WHAT YOU NEED TO DO:
Using the text about the Championships Of America, answer these:
1. Which club hosted these competitions?
2. Who won the first two of them?
3. In what year did Callie C. Curtis win his first title there?

Although not formally recognized as either the U.S. or North American Championships by 'today's standards', the Skating Club Of New York was hosting international competitions dating as far back as the 1860's called the Championships Of America, the first two of which were won by figure skating pioneer Jackson Haines. However, Haines wasn't the only American born men's skater who was turning heads at these competitions. Less than a decade later, a Chicago man named Callie C. Curtis began his utter domination of "fancy skating" at these events, winning his first of five consecutive Championships Of America in 1869.

MATERIAL SUPPLIED:
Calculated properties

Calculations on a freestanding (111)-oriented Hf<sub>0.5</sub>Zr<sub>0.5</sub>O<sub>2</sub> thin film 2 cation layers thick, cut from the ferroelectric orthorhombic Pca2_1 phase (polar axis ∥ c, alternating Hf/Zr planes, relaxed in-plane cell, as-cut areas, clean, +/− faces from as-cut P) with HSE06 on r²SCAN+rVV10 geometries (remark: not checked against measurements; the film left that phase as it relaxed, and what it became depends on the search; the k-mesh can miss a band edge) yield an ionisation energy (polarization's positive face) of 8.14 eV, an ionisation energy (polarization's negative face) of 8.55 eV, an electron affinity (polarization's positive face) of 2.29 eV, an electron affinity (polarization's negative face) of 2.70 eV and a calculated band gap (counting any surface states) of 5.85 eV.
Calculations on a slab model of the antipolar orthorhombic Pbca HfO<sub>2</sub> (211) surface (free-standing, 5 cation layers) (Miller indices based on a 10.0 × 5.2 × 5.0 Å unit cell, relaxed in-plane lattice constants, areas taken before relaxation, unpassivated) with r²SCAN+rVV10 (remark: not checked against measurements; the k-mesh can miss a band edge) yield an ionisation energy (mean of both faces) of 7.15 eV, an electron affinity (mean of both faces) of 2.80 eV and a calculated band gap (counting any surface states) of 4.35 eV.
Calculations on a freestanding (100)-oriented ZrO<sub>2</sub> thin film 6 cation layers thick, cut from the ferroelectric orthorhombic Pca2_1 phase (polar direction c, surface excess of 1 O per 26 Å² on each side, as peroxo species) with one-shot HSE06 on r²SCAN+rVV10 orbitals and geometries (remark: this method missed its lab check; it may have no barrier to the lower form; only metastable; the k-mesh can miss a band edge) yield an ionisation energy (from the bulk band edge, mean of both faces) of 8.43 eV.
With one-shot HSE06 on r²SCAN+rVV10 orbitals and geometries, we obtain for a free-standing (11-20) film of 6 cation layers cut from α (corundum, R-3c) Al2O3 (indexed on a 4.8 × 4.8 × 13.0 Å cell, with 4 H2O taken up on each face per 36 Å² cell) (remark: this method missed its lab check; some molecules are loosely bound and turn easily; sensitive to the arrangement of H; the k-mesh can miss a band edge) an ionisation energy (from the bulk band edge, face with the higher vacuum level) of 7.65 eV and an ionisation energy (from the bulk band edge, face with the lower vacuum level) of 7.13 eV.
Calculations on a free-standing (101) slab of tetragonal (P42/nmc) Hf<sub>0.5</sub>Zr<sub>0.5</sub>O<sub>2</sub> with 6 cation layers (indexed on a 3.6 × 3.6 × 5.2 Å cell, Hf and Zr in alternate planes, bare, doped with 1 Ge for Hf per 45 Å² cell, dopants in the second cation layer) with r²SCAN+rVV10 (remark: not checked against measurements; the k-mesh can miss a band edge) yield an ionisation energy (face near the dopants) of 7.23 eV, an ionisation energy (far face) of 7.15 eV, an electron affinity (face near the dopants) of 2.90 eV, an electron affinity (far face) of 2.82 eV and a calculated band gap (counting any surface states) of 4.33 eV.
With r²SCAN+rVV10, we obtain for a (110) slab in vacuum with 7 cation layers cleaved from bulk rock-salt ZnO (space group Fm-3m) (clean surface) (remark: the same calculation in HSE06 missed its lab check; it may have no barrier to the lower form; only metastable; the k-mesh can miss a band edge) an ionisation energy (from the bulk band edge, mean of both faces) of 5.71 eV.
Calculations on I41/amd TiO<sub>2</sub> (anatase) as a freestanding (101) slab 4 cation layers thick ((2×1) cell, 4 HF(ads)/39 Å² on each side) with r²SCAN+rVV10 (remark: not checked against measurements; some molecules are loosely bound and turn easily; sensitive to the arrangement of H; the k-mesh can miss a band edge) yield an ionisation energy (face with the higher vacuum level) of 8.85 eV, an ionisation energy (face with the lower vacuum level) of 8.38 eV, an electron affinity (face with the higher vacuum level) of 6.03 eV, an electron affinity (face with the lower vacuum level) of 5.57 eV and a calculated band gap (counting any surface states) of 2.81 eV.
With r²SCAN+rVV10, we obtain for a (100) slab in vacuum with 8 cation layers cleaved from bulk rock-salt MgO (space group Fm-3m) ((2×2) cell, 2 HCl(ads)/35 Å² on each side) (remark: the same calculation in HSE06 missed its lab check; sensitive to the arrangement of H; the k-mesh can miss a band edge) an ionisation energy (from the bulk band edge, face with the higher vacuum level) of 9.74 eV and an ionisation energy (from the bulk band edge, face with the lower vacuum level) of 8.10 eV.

--

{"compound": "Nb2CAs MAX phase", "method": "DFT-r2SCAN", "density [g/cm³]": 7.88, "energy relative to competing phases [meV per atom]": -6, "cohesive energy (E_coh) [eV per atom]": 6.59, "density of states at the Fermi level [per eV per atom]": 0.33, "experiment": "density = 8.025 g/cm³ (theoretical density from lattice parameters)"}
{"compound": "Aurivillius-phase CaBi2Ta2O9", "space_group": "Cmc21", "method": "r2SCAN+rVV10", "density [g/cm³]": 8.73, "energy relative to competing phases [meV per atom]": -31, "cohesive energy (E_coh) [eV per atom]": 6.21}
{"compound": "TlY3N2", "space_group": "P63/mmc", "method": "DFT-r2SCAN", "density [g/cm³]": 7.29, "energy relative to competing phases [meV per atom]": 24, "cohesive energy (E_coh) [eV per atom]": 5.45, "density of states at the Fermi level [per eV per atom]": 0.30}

* * *

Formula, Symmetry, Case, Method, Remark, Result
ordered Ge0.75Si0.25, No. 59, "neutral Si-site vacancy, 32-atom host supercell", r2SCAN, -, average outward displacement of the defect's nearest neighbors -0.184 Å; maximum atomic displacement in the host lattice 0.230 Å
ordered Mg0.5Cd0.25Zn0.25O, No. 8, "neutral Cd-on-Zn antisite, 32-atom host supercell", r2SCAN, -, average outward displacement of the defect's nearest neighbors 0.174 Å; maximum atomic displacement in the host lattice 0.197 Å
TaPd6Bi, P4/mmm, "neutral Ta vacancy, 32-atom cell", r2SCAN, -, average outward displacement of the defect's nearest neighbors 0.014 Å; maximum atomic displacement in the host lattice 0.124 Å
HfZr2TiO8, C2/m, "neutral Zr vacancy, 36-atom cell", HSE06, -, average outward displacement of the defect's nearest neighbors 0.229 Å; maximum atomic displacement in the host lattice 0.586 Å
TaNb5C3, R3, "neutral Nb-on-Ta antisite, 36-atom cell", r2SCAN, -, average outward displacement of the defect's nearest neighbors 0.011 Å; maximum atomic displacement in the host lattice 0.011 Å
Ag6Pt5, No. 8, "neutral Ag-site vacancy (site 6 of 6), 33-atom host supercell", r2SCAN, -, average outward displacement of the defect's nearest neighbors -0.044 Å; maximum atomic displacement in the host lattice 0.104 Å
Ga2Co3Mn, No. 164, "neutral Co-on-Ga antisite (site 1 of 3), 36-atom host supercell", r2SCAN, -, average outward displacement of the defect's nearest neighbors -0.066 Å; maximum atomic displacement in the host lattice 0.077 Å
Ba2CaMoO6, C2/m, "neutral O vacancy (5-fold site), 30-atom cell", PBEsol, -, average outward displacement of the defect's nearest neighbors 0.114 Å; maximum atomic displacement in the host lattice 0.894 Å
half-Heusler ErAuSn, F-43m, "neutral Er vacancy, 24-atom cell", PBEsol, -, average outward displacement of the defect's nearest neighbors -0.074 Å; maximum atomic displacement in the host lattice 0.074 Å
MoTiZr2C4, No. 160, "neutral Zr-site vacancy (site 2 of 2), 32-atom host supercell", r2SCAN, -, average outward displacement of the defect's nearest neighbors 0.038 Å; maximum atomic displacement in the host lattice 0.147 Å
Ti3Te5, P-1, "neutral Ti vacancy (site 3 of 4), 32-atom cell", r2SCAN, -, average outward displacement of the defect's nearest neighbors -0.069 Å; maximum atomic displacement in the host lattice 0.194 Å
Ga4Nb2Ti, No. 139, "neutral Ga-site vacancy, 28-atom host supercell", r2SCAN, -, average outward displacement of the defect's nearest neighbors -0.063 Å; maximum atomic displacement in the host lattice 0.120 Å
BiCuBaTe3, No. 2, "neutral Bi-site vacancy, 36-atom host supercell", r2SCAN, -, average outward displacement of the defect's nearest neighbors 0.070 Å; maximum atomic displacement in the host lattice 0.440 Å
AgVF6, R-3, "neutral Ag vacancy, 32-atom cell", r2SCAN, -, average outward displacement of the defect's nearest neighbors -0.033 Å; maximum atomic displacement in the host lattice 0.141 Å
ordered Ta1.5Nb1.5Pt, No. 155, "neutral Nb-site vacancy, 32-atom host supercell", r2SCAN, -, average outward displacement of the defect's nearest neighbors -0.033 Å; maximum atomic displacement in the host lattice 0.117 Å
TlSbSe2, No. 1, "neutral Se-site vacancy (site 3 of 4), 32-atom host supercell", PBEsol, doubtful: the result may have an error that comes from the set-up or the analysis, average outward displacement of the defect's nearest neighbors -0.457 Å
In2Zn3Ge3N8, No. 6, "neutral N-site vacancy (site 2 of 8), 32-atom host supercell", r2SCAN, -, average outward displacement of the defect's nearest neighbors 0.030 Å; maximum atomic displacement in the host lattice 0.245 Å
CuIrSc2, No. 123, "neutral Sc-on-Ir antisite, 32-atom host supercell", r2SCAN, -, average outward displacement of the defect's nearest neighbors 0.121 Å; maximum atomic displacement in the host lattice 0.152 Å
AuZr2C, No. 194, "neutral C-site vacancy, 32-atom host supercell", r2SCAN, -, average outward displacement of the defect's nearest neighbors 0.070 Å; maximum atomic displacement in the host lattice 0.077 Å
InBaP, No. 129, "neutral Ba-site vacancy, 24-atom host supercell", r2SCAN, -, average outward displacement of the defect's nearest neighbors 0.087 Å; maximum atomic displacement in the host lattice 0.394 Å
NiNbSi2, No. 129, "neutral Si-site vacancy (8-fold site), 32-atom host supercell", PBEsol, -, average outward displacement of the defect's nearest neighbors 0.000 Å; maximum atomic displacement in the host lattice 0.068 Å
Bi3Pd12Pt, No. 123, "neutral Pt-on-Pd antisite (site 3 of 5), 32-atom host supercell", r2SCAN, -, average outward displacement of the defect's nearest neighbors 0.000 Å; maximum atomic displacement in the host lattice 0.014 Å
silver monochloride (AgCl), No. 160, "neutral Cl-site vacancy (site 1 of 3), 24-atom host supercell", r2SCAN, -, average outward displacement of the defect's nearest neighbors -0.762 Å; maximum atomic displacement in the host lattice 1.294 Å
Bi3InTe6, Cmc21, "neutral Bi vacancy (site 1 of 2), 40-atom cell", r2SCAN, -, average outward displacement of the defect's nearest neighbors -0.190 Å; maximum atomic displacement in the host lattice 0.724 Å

THE ANSWER:
1. The Skating Club Of New York
2. Jackson Haines
3. 1869